Printed material consists mainly of clippings about or mentioning Holty, and reviews and publicity relating to
The Painter's Mind
, a book Holty wrote with Romare Bearden. Miscellaneous records consist of a transcript of an interview with Carl Holty and an identification card issued to his father.
Photographs are of artwork, people and places. Also included are 6 photograph albums of Holty's artwork, and a small number of negatives. The people pictured are mainly Holty, friends and family. There is also a group photograph that includes Joan Miró.
Provenance
Material on reels N68-93 and N68-105 were lent for microfilming and portions subsequently donated 1972 by Carl Holty; material on reel 670 was donated 1972 by Holty; material on reel 1625 was donated 1976 & 1977 by Charles Byrne, a friend of Holty's. Additional unmicrofilmed photographs donated in 2006 by Virginia Liles, Holty's biographer.
Separated Materials note
Loaned material that was not later donated by Holty was returned to Holty after microfilming. This includes Holty's letters to his wife, Elizabeth, and daughter, Antonia, letters to Zoe Dusanne, letters from Ulfert Wilkie and Erwin Breithaupt, a small amount of general correspondence, and a typescript copy of Holty's journal. Loaned material is available on microfilm reels N68-93 and N68-105, but is not described in the container listing of this finding aid.
Related Archival Materials note
Six interviews with Carl Holty (in addition to the one described in this finding aid) are available at the Archives of American Art. Three are oral histories conducted by the Archives of American Art, 1964-1968. The others are parts of interview collections accessioned by the Archives: Interviews relating to American Abstract Artists (Ruth Bowman), Anne Bowen Parsons collection of Interviews on Art, and Collette Roberts Interviews with Artists.
In addition, substantial correspondence with Carl Holty is included among the Hilaire Hiler papers and Romare Bearden papers owned by the Archives of American Art.
Processing Information note
The bulk of the collection was microfilmed in several installments in the order in which it was received and/or loaned on reels N68-93, N68-105, 439, 670, and 1625. The entire collection was merged and re-processed, arranged and described by Catherine S. Gaines in 2007.

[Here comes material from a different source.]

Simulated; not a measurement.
{"formula": "Gd2Cu2Cd", "space_group": "P4/mbm", "property": "electric field gradients and quadrupole couplings", "method": {"name": "r²SCAN", "program": "dft", "known_error": "In our tests on 74 crystals, none a known magnet or with a U, 83 quadrupole couplings lay typically 10% from the measured ones, but small ones can be far off, and in four salts with nearly degenerate d orbitals Fe's Mössbauer splittings were mostly 1.6 to 3 times too large."}, "notes": ["The gradients are for atoms at rest. Vzz is the tensor's principal value of largest size. A coupling is the size of eQVzz/h, for the isotope's tabulated quadrupole moment Q (Stone, IAEA, INDC(NDS)-0833, 2021).", "Spin–orbit coupling is left out, which can move the gradients at and beside Gd. In our tests it moved some heavy elements' by next to nothing, and Bi's in Bi₂Se₃ by over half.", "The gradient at Gd is less sure than the known error says: in our tests on three metals, Gd's was 0.4 to 1.6 times the measured one.", "The gradients are those of the magnetic state, whose order, uneven filling of the orbitals or slight distortion can give a site a gradient or an asymmetry that the structure's symmetry forbids. Where it makes a site's atoms differ, the largest is given. An NQR line leaves out the hyperfine field of that order, which would split it.", "The remaining notes are on the crystal's structure and ground state.", "r²SCAN can choose the wrong magnetic order in a metal."], "caution": "Some of these results are doubtful; see the notes after them.", "values": {"sites": {"Gd": {"Vzz_1e21_V_per_m2": 5.54, "asymmetry": 0.93, "isotope": "155Gd", "quadrupole_coupling_size_MHz": 170, "highest_NQR_line_MHz": 96.6}, "Cu": {"Vzz_1e21_V_per_m2": 4.19, "asymmetry": 0.39, "Vzz_axis": "along c", "isotope": "63Cu", "quadrupole_coupling_size_MHz": 22.3, "highest_NQR_line_MHz": 11.4}, "Cd": {"Vzz_1e21_V_per_m2": 9.25, "asymmetry": 0.0}}}, "structure": {"cell": {"a": 7.525, "c": 3.798}, "sites": [["Gd", "4g", 0.1742, 0.6742, 0], ["Cu", "4h", 0.3807, 0.8807, 0.5], ["Cd", "2b", 0, 0, 0.5]], "relaxed_in": "r²SCAN", "starting_structure": "a calculated one from the Open Quantum Materials Database"}, "ground_state": {"method": "r²SCAN", "program": "dft", "energy_above_hull_meV_per_atom": 11, "magnetic_order": "ferromagnetic"}, "notes_on_the_results": {"notes": ["By Löwdin's projections, Cu's d orbitals hold 9.70 electrons, and dxy + dx²−y² − (dxz + dyz)/2 − dz² is +0.01, with z along the axis of Vzz. These counts move charge from anions to cations, so they compare only between sites with like neighbours, and to about 0.03 electron. A positive imbalance makes Vzz more positive, but uneven p orbitals, which aren't counted, often outweigh it.", "At Gd and Cd, a coarser mesh of k-points may change the gradient by up to a quarter, or by 0.04 × 10²¹ V/m² where it is small.", "Where the asymmetry is near 1, Vzz's sign and axis say little.", "The remaining notes are on the crystal's structure and ground state.", "The crystal lies 11 meV per atom above another structure of this formula, one built by analogy with a form of Nd₂Cu₂Cd, in space group Cmmm."]}, "run_times": {"this_property": ["r²SCAN single point with electric field gradients, 2 runs (10 atoms, spin-polarised): 69 s (882 k-points) and 1.9 min (1,792 k-points) on 16 vCPUs (AMD EPYC).", "r²SCAN single point (10 atoms, 400 k-points, spin-polarised): 51 s on 16 vCPUs (AMD EPYC).", "Together these used 62 vCPU-minutes."]}}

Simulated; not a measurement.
{"formula": "Ba2Cu2RhF12", "space_group": "P-1", "property": "band gap", "method": {"name": "HSE06, without phonons or spin–orbit coupling", "program": "dft", "known_error": "In our tests on 44 magnetic insulators of 3d metals, HSE06 missed the measured gap, mostly an edge of absorption, by 0.7 eV on average, and was usually too wide."}, "notes": ["Whether the gap is direct is judged in the zone of the magnetic cell, which is twice as large as the crystal's primitive cell and folds its bands.", "The remaining notes are on the crystal's structure and ground state.", "r²SCAN can choose the wrong magnetic order, or give one to a crystal that really has none."], "caution": "The crystal's structure or ground state is in some doubt; see the notes after the results.", "values": {"band_gap_eV": 0.77, "gap_type": "indirect", "least_direct_gap_eV": 0.82}, "structure": {"cell": {"a": 5.308, "b": 6.963, "c": 7.336, "alpha": 64.92, "beta": 70.32, "gamma": 73.11}, "sites": [["Ba", "2i", 0.2123, 0.2952, 0.274], ["Cu", "2i", 0.448, 0.7192, 0.3342], ["Rh", "1a", 0, 0, 0], ["F", "2i", 0.0358, 0.7134, 1.0029], ["F", "2i", 0.0955, 0.8914, 0.2676], ["F", "2i", 0.2419, 0.4608, 0.5518], ["F", "2i", 0.3336, 0.8421, 0.5375], ["F", "2i", 0.3767, 1.0098, 0.852], ["F", "2i", 0.4771, 0.4026, 0.8631]], "relaxed_in": "r²SCAN", "starting_structure": "a guess, made by putting other elements into another crystal's structure, and relaxing or resizing it with learned potentials"}, "ground_state": {"method": "r²SCAN", "program": "dft", "energy_above_hull_meV_per_atom": 0, "band_gap_eV": 0.05, "magnetic_order": "antiferromagnetic", "kind_of_order_is_decided_in_this_method": false}, "notes_on_the_results": {"notes": ["The remaining notes are on the crystal's structure and ground state.", "The magnetic order is undecided, since the lowest states are too close to rank with confidence.", "A non-collinear magnetic order, of which none was calculated, is likely to be lower."]}, "run_times": {"this_property": ["HSE06 single point with band energies, 2 runs (34 atoms, 18 k-points, spin-polarised): 3.6 min (bands at 15 k-points) and 3.8 min (bands at 14 k-points) on 16 vCPUs (AMD EPYC).", "PBEsol+U single point, 6 runs (34 atoms, 6 k-points, spin-polarised): 18 to 28 s each on 4 vCPUs (AMD EPYC), summing to 2.3 min.", "PBEsol+U search for the lowest filling of the orbitals (34 atoms, 6 k-points, spin-polarised, light settings): 2.5 min on 4 vCPUs (AMD EPYC).", "HSE06 single point with band energies (34 atoms, 18 k-points, bands at 15 k-points, spin-polarised): 39 min on 16 vCPUs (AMD EPYC).", "Together these used 13 vCPU-hours."]}}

Additional Forms Available

Microfilm reel N68-93, N68-105, 439, 670, and 1625 available for use at Archives of American Art offices and through interlibrary loan.

Restrictions on Access

Use of original papers requires an appointment and is limited to the Archives' Washington, D.C., Research Center. Contact Reference Services for more information.

How to Cite This Collection

Carl Holty papers, circa 1860s-1972, bulk 1940-1967. Archives of American Art, Smithsonian Institution.